'Underworld: Awakening'

What is the great, mystical secret to the success of the thoroughly mediocre Underworld franchise? The January release of Underworld: Awakening marks a tetralogy for the vampire series anchored (in three of the four films at least) by vixen Kate Beckinsale.

Collectively, they have raked in a staggering $383 million and counting worldwide, more than doubling the return on investment made by Screen Gems. Commercially, Underworld is box office gold. Critically it is despised; of the first three films, the original Underworld tops the list at a 31 percent rating on Rotten Tomatoes.

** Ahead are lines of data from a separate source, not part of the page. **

C14H14N2O2 has a gap of 2.5 eV. Consider Gd2Ti2O7, which has a gap of approximately 3.5 eV. BiOBr0.125I0.875 is known to have a gap of approximately 1.75 eV. Ca3Cu2O4Cl2 is a semiconductor whose gap is about 1.4 eV. Sr2V2O7 is known to have a gap of 2.97 eV. For Gd2SeO2, Eg = 3.6 eV.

{"formula": "In2O3 (film)", "source": "experimental", "valence band width [eV]": 6}
{"formula": "GaAs (F-43m, zincblende, valence band top to lowest valence band at zone centre)", "source": "experimental", "valence band width [eV]": 13}
{"formula": "RbCl", "source": "experimental", "valence band width [eV]": 2.3}
{"formula": "SiO2 (upper valence band only, oxygen non-bonding 2p, approximate)", "source": "experimental", "valence band width [eV]": 3.3}
{"formula": "GaP (F-43m, zincblende)", "source": "experimental", "valence band width [eV]": 13}
{"formula": "NaBr", "source": "experimental", "valence band width [eV]": 3.8}
{"formula": "ZrSe3 (ZrSe3 type, upper p-like valence band only)", "source": "experimental", "valence band width [eV]": 5.8}
{"formula": "HfSe3 (ZrSe3 type, upper p-like valence band only)", "source": "experimental", "valence band width [eV]": 6}
{"formula": "In2O3 (approximate total width, unannealed surface before and after ion sputtering)", "source": "experimental", "valence band width [eV]": 6}
{"formula": "ZrSe3 (ZrSe3 type, upper p-like valence band only)", "source": "experimental", "valence band width [eV]": 6.5}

Measured properties

formula & method & unit cell \\
\hline
Y0.915Ni4.119B (P6/mmm, superstructure cell, a = 3a0, 298 K) & experiment & a = 14.91 Å \\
| formula | density [g/cm³], measured |
|---|---|
| NiO (theoretical density) | 6.8 |
| Sb2S3 (amorphous, precipitated from solution, dried) | 4.15 |
| Mg2Si (solid at melting point, 1375 K) | 1.84 |
| CaSO4 (Cmcm, anhydrite) | 2.953 |
| BaCO3 (Pnma, witherite) | 4.3 |
| Co3(AsO4)2(H2O)8 (erythrite) | 3.12 |
| (NH4)4Ce(SO4)4 (298 K) | 2.3 |
| Ca2MnO4 (I4/mmm, powder, K2NiF4 type, from measured lattice constants, 298 K) | 4.067 |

Reported measurements

[lab-measured] SiC (ceramic, pressureless sintered): heat capacity = 27 J/(mol K)
[lab-measured] CaAl2O4 (powder, 298 K): heat capacity = 118 J/(mol K)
Experimental results

composition	transition pressure (experimental) [GPa]
GaAs (to metallic phase)	17.2
Dy (R-3m, polycrystal, hR24 (distorted fcc), to monoclinic C2/m, 298 K)	82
Values from experiment

Cu2As2O7 (C2/c, 293 K) | measured | unit cell 12.4 Å³ per atom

Ultimately, it's a success in the way that matters most. There's every financial rationale in the world to make an endless string of Underworld sequels, and, if Underworld: Rise of the Lycans is any guide, you don't even need Beckinsale's Selene to justify one after another. Lycans, released in 2009, almost tripled its modest $35 million budget at the gate. (Can someone, by the way, explain why Beckinsale isn't more of a major star? She has hardly challenged herself as an actress, yet seems wildly popular and is definitely incredibly beautiful. Is it that she won't push herself or that she can't?) Yet, the receipts only tell half the story and solve none of the mystery behind Underworld's seemingly broad appeal. People keep buying tickets -- yours truly included -- and it's hard to figure out exactly why they do so in droves.

Underworld does not have the built-in angsty-teen/lonely-cat-lady/repressed-Mormon audience that successor Twilight has thanks to Stephanie Meyer's novels. It does not have a deep and impressive cast or a famed director behind it. We know it doesn't have good reviews, of course. There isn't even much about the movies that's particularly memorable. Action sequences, Beckinsale's husky voices, fangs, Bill Nighy, Covens -- that about covers it, right?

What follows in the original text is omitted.